Wherever the word "largest" appears in the entries, copy the whole line.

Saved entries
:::

Simulation summary

URuSi (Pnma), (010) facet
functional: DFT-r2SCAN
work function Φ: 3.4 eV

alpha-Bi₂O₃
functional: r²SCAN with independent particles and HSE06's gap
Abbe number Vd: 16.9
spread of the absorption onset energy E_onset between polarisations: 0.23 eV
high-frequency dielectric constant ε∞ in the independent-particle approximation: 5.44
photovoltaic efficiency limit for an absorber thickness of 500 nm: 0.5 %
α at λ = 589 nm: 0.00 per μm

Zr4AlGe (I422)
functional: DFT-PBEsol
electron-phonon-coupling-weighted log-average phonon energy: 16.8 meV
intrinsic London penetration depth: 67 nm
coherence length ξ of the defect-free superconductor: 1496 nm
λ⟨ω²⟩: 142 meV²

Cu₂ZnSnTe₃S (Cm)
functional: r²SCAN+rVV10
width of the energy window where the principal components of Re ε differ in sign: 0.00 eV
CIELAB chroma: 3
L* value: 62
color coordinate a*: -2
color coordinate b*: -2
solar absorptance αs (flat surface): 68 %

Ca₃GeO₅ (P6₃mc)
functional: Boltzmann equation in r²SCAN
ratio of coherence conductivity κc to total lattice thermal conductivity κL at 300 K (BTE with the r2SCAN functional): 11.14 %
r2SCAN anisotropy ratio (max/min) of the lattice thermal conductivity κL at 300 K: 1.03
lowest directional κL at 300 K (r2SCAN): 4.26 W m⁻¹ K⁻¹
mean phonon Γ/ω (r2SCAN, 300 K): 2.6 %
isotropic average of the lattice thermal conductivity tensor at 300 K (Boltzmann transport, r2SCAN meta-GGA): 4.34 W m⁻¹ K⁻¹

β-MoTe₂
functional: r²SCAN+rVV10
atomic volume: 26 Å³/atom
measured: MoTe2 (P63/mmc): volume = 24.96 Å³/atom (diffraction)

double perovskite Ba2MnMoO6 (Fm-3m), (111) surface
functional: r²SCAN+U
surface energy: 1.0 J/m²

BaSrNbSiO6 (F-43m)
functional: DFT-PBEsol
volumetric mass density: 6.30 g/cm^3
ΔE vs. competing phases: 177 meV atom⁻¹
D(EF): 0.36 per eV per atom

A15 Mo3Ge (Pm-3n)
functional: DFT-r2SCAN
computed bandgap energy: 0.0 eV
measured: band gap = 0 eV (A15, a metal, no gap)

Au3Pb (I4/mmm)
functional: r²SCAN, with independent particles
k (film, λ = 193 nm): 1.80
n (film, λ = 193 nm): 1.14

spinel CdIn₂O₄
functional: AMSET without the carriers' screening of phonons (r²SCAN's bands fitted to HSE06's, with spin-orbit coupling)
polar optical phonon (POP) fraction of intrinsic electron scattering at 900 K: 99 %
thermoelectric power factor (PF) anisotropy ratio, best/worst axis, with electron doping optimised for the best axis (AMSET, T = 900 K): 1.0
maximum n-type power factor along the best axis at 900 K (AMSET): 3.2 μW/(cm K²)
n-type electrical conductivity from AMSET at a carrier density of 10¹⁹ cm⁻³ and T = 900 K: 39 S/cm
electron drift mobility μ computed using AMSET at a carrier density of 10¹⁹ cm⁻³ and 900 K: 25 cm² V⁻¹ s⁻¹

Sr₂CuGeSi₂ (Fmmm), (111) facet
functional: DFT-r2SCAN
work function Φ: 3.0 eV

TiCd (P4/nmm)
functional: DFT-PBEsol
magnetic moment: 0.0 μ_B/atom

LiMg2Ag2 (Cmcm), (021) surface
functional: DFT-r2SCAN
surface energy: 0.9 J/m²

CaCo₂F₆ (P-31m)
functional: r²SCAN+U
modulus of elasticity in shear: 31 GPa
Young's modulus of elasticity: 83 GPa

TiVC2 (R-3m)
functional: DFT-r2SCAN
formation enthalpy: -0.8 eV atom⁻¹

ZnIn₂SnP₄ (I-4)
functional: DFT-r2SCAN
electronic part of the relative permittivity (εel): 10.15
lowest optical phonon frequency ω_opt(Γ): 76 cm⁻¹
highest phonon frequency at Γ with the non-analytical term correction: 354 cm⁻¹
max. principal static dielectric constant εs: 12.86

MnCo3 (Pmmn)
functional: DFT-r2SCAN
magnetic moment: 2.2 μ_B/atom
measured: Co0.75Mn0.25 (alloy, Fm-3m): saturation moment per atom = 0.5 μB (magnetisation)

LiBeP (P4/nmm)
functional: DFT-HSE06
computed lowest direct bandgap: 2.23 eV

KTa₃S₆ (P-62m), wavelength: 555, thickness: 200
functional: PBEsol, for the best-conducting or the mean polarisation
lowest plasmon resonance energy (max-conductivity or avg. polarization): 1.05 eV
photon energy at which the interband ε2 reaches 1 for the best-conducting or the mean polarization: 2.21 eV

CaCd₄In (P6/mmm)
functional: DFT-r2SCAN
volumetric mass density: 6.92 g/cm^3
ΔE vs. competing phases: 67 meV atom⁻¹
D(EF): 0.45 per eV per atom

K2TiHF7 (P21/m)
functional: r²SCAN+U+rVV10, without spin-orbit coupling, averaged at 300 K, over all directions
mean hole effective mass mh*: 18.49 m₀

Pd₇Au₅ (C2/m)
functional: Meep, on r²SCAN+rVV10
WGP extinction ratio at 365 nm: 22.8 dB
pass-axis transmittance of the wire grid at 365 nm: 66 %

zinc-blende CdS (F-43m)
functional: DFT-HSE06
computed lowest direct bandgap: 2.11 eV
measured: band gap = 2.5 eV (cubic, direct)

LaHg2 (P6/mmm)
functional: DFT-r2SCAN
remark: the magnetic order is undecided
largest local moment: 0.12 μ_B
net magnetization: 0.00 T
magnitude of the spin polarization at the Fermi level: 0.00 %
energy gain of the FM state over the most stable alternative spin configuration: -2 meV per magnetic atom

Cu₃Mg(OH)₆Cl₂ (R-3m)
functional: r²SCAN+U
formation enthalpy: -1.3 eV atom⁻¹

Ge₂SeS₂ (Cc)
functional: strained cells' levels (r²SCAN, without spin-orbit coupling)
deformation potential E_def of the valence band: 2.1 eV

double perovskite Sr₂NiWO₆ (I4/m), temperature: 300
functional: Boltzmann equation in PET-OMat, on a structure that the potential relaxed and DFT didn't
remark: without scattering by spins
MLIP-BTE ⟨κ_lat⟩ at 300 K: 1.95 W m⁻¹ K⁻¹
κL along the highest-κL direction (BTE, MLIP, 300 K): 2.43 W m⁻¹ K⁻¹
lowest principal lattice thermal conductivity (LTC) at 300 K from a phonon BTE calculation with a machine learning potential (MLP): 1.70 W m⁻¹ K⁻¹
ratio of largest to smallest principal lattice thermal conductivity at 300 K from the phonon Boltzmann equation with a machine-learnt potential: 1.43
mean phonon thermal conductivity κph at 300 K for isotopically pure material (Boltzmann transport, machine-learned force field): 1.95 W m⁻¹ K⁻¹
κL along a at 300 K (MLIP, BTE): 1.70 W m⁻¹ K⁻¹

3R-ZrCl2 (R3m)
functional: PBEsol, with HSE06's band energies
in-plane (basal) mobility of electrons in a uniaxial crystal: 100 cm² V⁻¹ s⁻¹
n-type weighted mobility μn(md*/m0)^(3/2): 250 cm² V⁻¹ s⁻¹

Sc₂V₄O₉ (P-3c1)
functional: DFT-HSE06
computed bandgap energy: 2.5 eV

Sr2Ni3Si2 (Pmma)
functional: isotropic Eliashberg theory in r²SCAN
superconducting critical temperature Tc (isotropic Migdal–Eliashberg, r2SCAN, with any spin–orbit coupling correction): 1.2 K

Zr2Si (I4/mcm)
functional: optB86b-vdW
magnetic moment: 0.0 μ_B/atom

:::

WRITTEN ANSWER:
largest local moment: 0.12 μ_B
ratio of largest to smallest principal lattice thermal conductivity at 300 K from the phonon Boltzmann equation with a machine-learnt potential: 1.43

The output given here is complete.